AyalaLand Logistics Holdings Corp. (ALLHC), a subsidiary of Ayala Land, Inc. (ALI), today announced its consolidated financial results for the first nine months of 2025 (9M 2025), reporting consolidated revenues of P2.6 billion and a net income of P81 million.
The company’s performance reflects a period of necessary stabilization for newly completed and acquired assets and slower industrial lot take-up, following a high comparison base set by strong sales in 2024. Despite this, ALLHC’s core leasing businesses delivered robust and steady contributions, successfully mitigating the decline in lot sales.
Leasing businesses were a key performance driver, generating P1.5 billion in total revenues, representing a 4% year-on-year increase.
- Cold Chain Growth: Cold storage revenues posted an impressive 32% gain to P202 million. This substantial increase was fueled by the successful integration and stabilization of new Artico cold chain facilities in Mabalacat, Urdaneta, and Iloilo.
- Warehousing and Commercial: Warehouse leasing revenues remained steady at P559 million. Commercial leasing also posted a 2% gain to P692 million, supported by improved mall occupancies and stable office leasing.

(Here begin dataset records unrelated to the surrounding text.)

Computed values

optB88-vdW//rev-vdW-DF2 gives cyclo[CH<sub>2</sub>CH<sub>2</sub>CH<sub>2</sub>CH<sub>2</sub>CH<sub>2</sub>CH<sub>2</sub>CH<sub>2</sub>CH<sub>2</sub>]* → cyclo[CH<sub>2</sub>CH<sub>2</sub>CH<sub>2</sub>CH<sub>2</sub>CH<sub>2</sub>CH<sub>2</sub>CH<sub>2</sub>CH]* + H* on θ-CuAl<sub>2</sub>(001) with Al termination (remark: not checked against measurements) a reaction energy (each species adsorbed separately) of 0.30 eV.

optB88-vdW//r2SCAN+rVV10 gives the reaction [CH3O3S]* + MoCl5 → Cl* + [CH3O3S]MoCl4 at a full inhibitor layer of methanesulfonic acid (bound by MeSO3H + OH* → CH3SO3* + H2O; 3.6 per nm²) on amorphous Al2O3 with 7.2 OH per nm² (1.11 nm² cell) (remark: not checked against measurements; from a constrained structure, not a true saddle; one patch of a glass that a learned potential made; the slab has a lower form; the true top may be higher) a transition-state energy (relative to the separated reactants) of 0.03 eV and an activation barrier (from the adsorbed state) of 1.19 eV.

HSE06 ΔSCF on r2SCAN+rVV10 geometries gives an O atom (bonded to H and P; accepting an H bond from O, donating an H bond to O; one of 2 alike) of intact adsorbed BuPO3H2 on dried amorphous SiO2, with strained, exposed Si and 1.4 free OH per nm² (coverage 0.69 per nm²) (remark: its lab check passed, but had no case like this; one small patch, and a learned potential made the glass; the surface is metastable, as it has a lower form; at best metastable, as a reacted form is lower) a core-level O 1s binding energy (from the vacuum level of the adsorbate-free surface, calibrated to one measured line) of 539.50 eV and a core-level O 1s binding-energy shift (relative to the substrate's own line) of 1.34 eV.

HSE06 gives B2 RuSc (Pm-3m) (r2SCAN-relaxed structure) a ballistic conductance per area (across the (001) plane) of 0.916 ×10¹⁵ S/m², a ballistic conductance per area (across the (110) plane) of 1.05 ×10¹⁵ S/m² and a ballistic conductance per area (across the (111) plane) of 1.10 ×10¹⁵ S/m².

r2SCAN+rVV10 gives the 6-cation-layer free-standing (100) slab of α-PbO<sub>2</sub>-structured GeO<sub>2</sub> (Pbcn) (indexed with a = 4.3 Å, b = 5.3 Å, c = 4.8 Å, no adsorbates) (remark: not checked against measurements) a mean bond length in cation layer 1 (counted from the surface, mean of both faces) of 1.837 Å, a mean bond length in cation layer 2 (counted from the surface, mean of both faces) of 1.885 Å and a mean bond length in cation layer 3 (counted from the surface, mean of both faces) of 1.891 Å.

rev-vdW-DF2 gives CH<sub>2</sub>CO on the (10-11) surface of ruthenium (remark: this method missed its lab check) an adsorption energy (negative if bound) of -2.58 eV and a formation energy (against CH4(g), H2O(g) and H2(g)) of 1.29 eV.

RPBE//rev-vdW-DF2 gives the bond scission of adsorbed N(CH<sub>3</sub>)<sub>3</sub> that gives CH<sub>3</sub>N(CH<sub>2</sub>)CH<sub>3</sub>* and H* on iridium (111) an activation barrier from the adsorbed reactant of 0.90 eV and an energy of the transition state relative to the gas-phase reactant of 0.74 eV.

r²SCAN predicts that an O atom (bonded to 2 In and 2 Zn; 3.68 Å from the defect) at an O vacancy holding one H (charge +1; as H on metal; the missing O was bonded to 2 In, 1 Ga and 1 Zn; nearest metals Zn at 2.1 Å, Ga at 2.2 Å, In at 2.6 Å, In at 2.7 Å and Ga at 3.3 Å) in low-density a-InGaZnO<sub>4</sub> model with ρ = 4.75 g·cm⁻³ (remark: such values missed their lab check; a learned potential made the glass) has a quadrupole coupling C_Q of ¹⁷O of 2.39 MHz and a field-gradient asymmetry η of 0.56.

{"formula": "LiN₆NaSi₄", "sg": "Cm, monoclinic", "xc": "GGA-PBE", "hole mass (harmonic mean over directions) [m_e]": 2.420, "energy of mixing from NaSi2N3 and LiSi2N3 in the Cmc21 structure [meV/atom]": 12.21}
{"formula": "(001)-oriented Ba₂HfO₄ surface", "sg": "I4/mmm, tetragonal", "case": "t_film = 20.4 Å", "xc": "PW91", "electron affinity [eV]": 1.01}
{"formula": "HfS₆Sn₂", "sg": "R-3, rhombohedral", "xc": "PET-OMat-S+D3(BJ) (machine-learned potential)", "formation energy [eV/atom]": -0.87}
{"formula": "rutile-type O₂Si", "case": "neutral missing Si atom (v_Si), biaxial ε∥ = +1.5% on (001), 24 atoms/cell", "xc": "GGA-PBE", "remark": "doubtful: the moment doesn't fit the electron count, so bands are partly filled on this k-mesh", "net spin moment of the cell [μB]": 3.108, "largest spin moment on one atom [μB]": 0.313}
{"formula": "HfSe₄Zr", "sg": "I-4m2, tetragonal", "case": "neutral Hf antisite on the Zr site (Hf_Zr), 30-atom host supercell", "xc": "GGA-PBEsol", "theoretical gap between filled and empty levels [eV]": 0.000}
{"formula": "In4AsN2Sb", "sg": "Pmm2", "xc": "DFT-LDA", "formation energy [eV/atom]": 0.02}
{"formula": "RuAl", "case": "(110) film, about 12 Å thick, with Ti for the outermost Al", "xc": "DFT-LDA", "density of states within about 0.2 eV of the Fermi level [states/eV per atom]": 0.626}
{"formula": "(11-20)-oriented Al₂AsP surface", "sg": "R3m, rhombohedral", "case": "t_film = 7.9 Å", "xc": "HSE03", "electron affinity [eV]": 4.18}
{"formula": "(11-20)-oriented BaNi₂Sb₂Ti surface", "sg": "R3m, rhombohedral", "case": "t_film = 6.4 Å", "xc": "GGA-PBE", "electron affinity [eV]": 3.50}
{"formula": "Al₂As₂Ga₃P₃", "sg": "Cm, monoclinic", "xc": "GGA-PBE", "remark": "doubtful: the cell isn't fully relaxed", "formation energy [eV/atom]": -0.48}
{"formula": "(110)-oriented S₂Sn surface", "sg": "I-42d, tetragonal", "case": "t_film = 11.7 Å", "xc": "r²SCAN", "mean distance to the nearest neighbour [Å]": 2.361, "distance between the film's outermost nuclei [Å]": 11.98, "shortest distance between two atoms [Å]": 2.208}
{"formula": "AlGa₂N₂P", "sg": "P3m1, trigonal", "xc": "DFT-LDA", "density of states within about 0.4 eV of the Fermi level [states/eV per atom]": 0.065}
Computed values

InBi (space group P6<sub>3</sub>/mmc) was studied in PBE (remark: doubtful: it includes the strain energy of another functional's geometry), where its ΔE (vs. P4/nmm phase) equals 87.02 meV per atom.
Cd<sub>2</sub>Mg<sub>2</sub>ZnTe<sub>5</sub> (space group R3m) was studied in SevenNet-0 (machine-learned potential), where its c<sub>44</sub> equals 10.16 GPa, its Hill-averaged Poisson ratio equals 0.358, its isotropic aggregate V<sub>P</sub> equals 3.307 km s⁻¹, its polycrystalline transverse sound velocity equals 1.554 km s⁻¹ and its θ<sub>D</sub> from the mean sound velocity equals 160.5 K.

Industrial lot sales revenues reached P1.1 billion for the period. While this marks a 57% year-on-year decrease compared to last year’s peak sales, ALLHC is aggressively restocking its inventory pipeline to ensure future growth.
In the third quarter, the company successfully launched Batangas Technopark Phase 2, adding P2.3 billion worth of saleable inventory to its industrial portfolio.
“We continue to make progress in strengthening our portfolio, with newly added assets showing improvement as they stabilize. We are sharpening our efforts to lift occupancy and sales across our developments, ensuring we are well-positioned for the market’s continued recovery and demand for integrated logistics hubs,” said ALLHC President and Chief Executive Officer Robert S. Lao.
Looking ahead, ALLHC is set to launch Phases 6 and 7 of Pampanga Technopark in the fourth quarter, which will introduce P3.0 billion in new inventory. These phases will strategically be registered with the Philippine Economic Zone Authority (PEZA) as an economic zone and with the Board of Investments (BOI) as an industrial zone, enhancing their appeal to both local and international locators.
ALLHC’s commitment to excellence and robust corporate governance was affirmed by recent accolades from local and international bodies. The company received multiple honors at the 22nd Annual International Business Awards, including a Gold Stevie® Award for Company of the Year – Real Estate (Medium-size), a Bronze Stevie® for Achievement in Growth, and the coveted 2025 People’s Choice Stevie® Award for Favorite Companies. ALLHC also secured two wins at the 2025 TITAN Business Awards.
Furthermore, the Institute of Corporate Directors recognized ALLHC with a Three Golden Arrow Award in the 2024 ASEAN Corporate Governance Scorecard assessment, underscoring its dedication to transparent and responsible business practices. These recognitions highlight ALLHC’s continuous efforts to build a resilient and future-ready industrial real estate platform.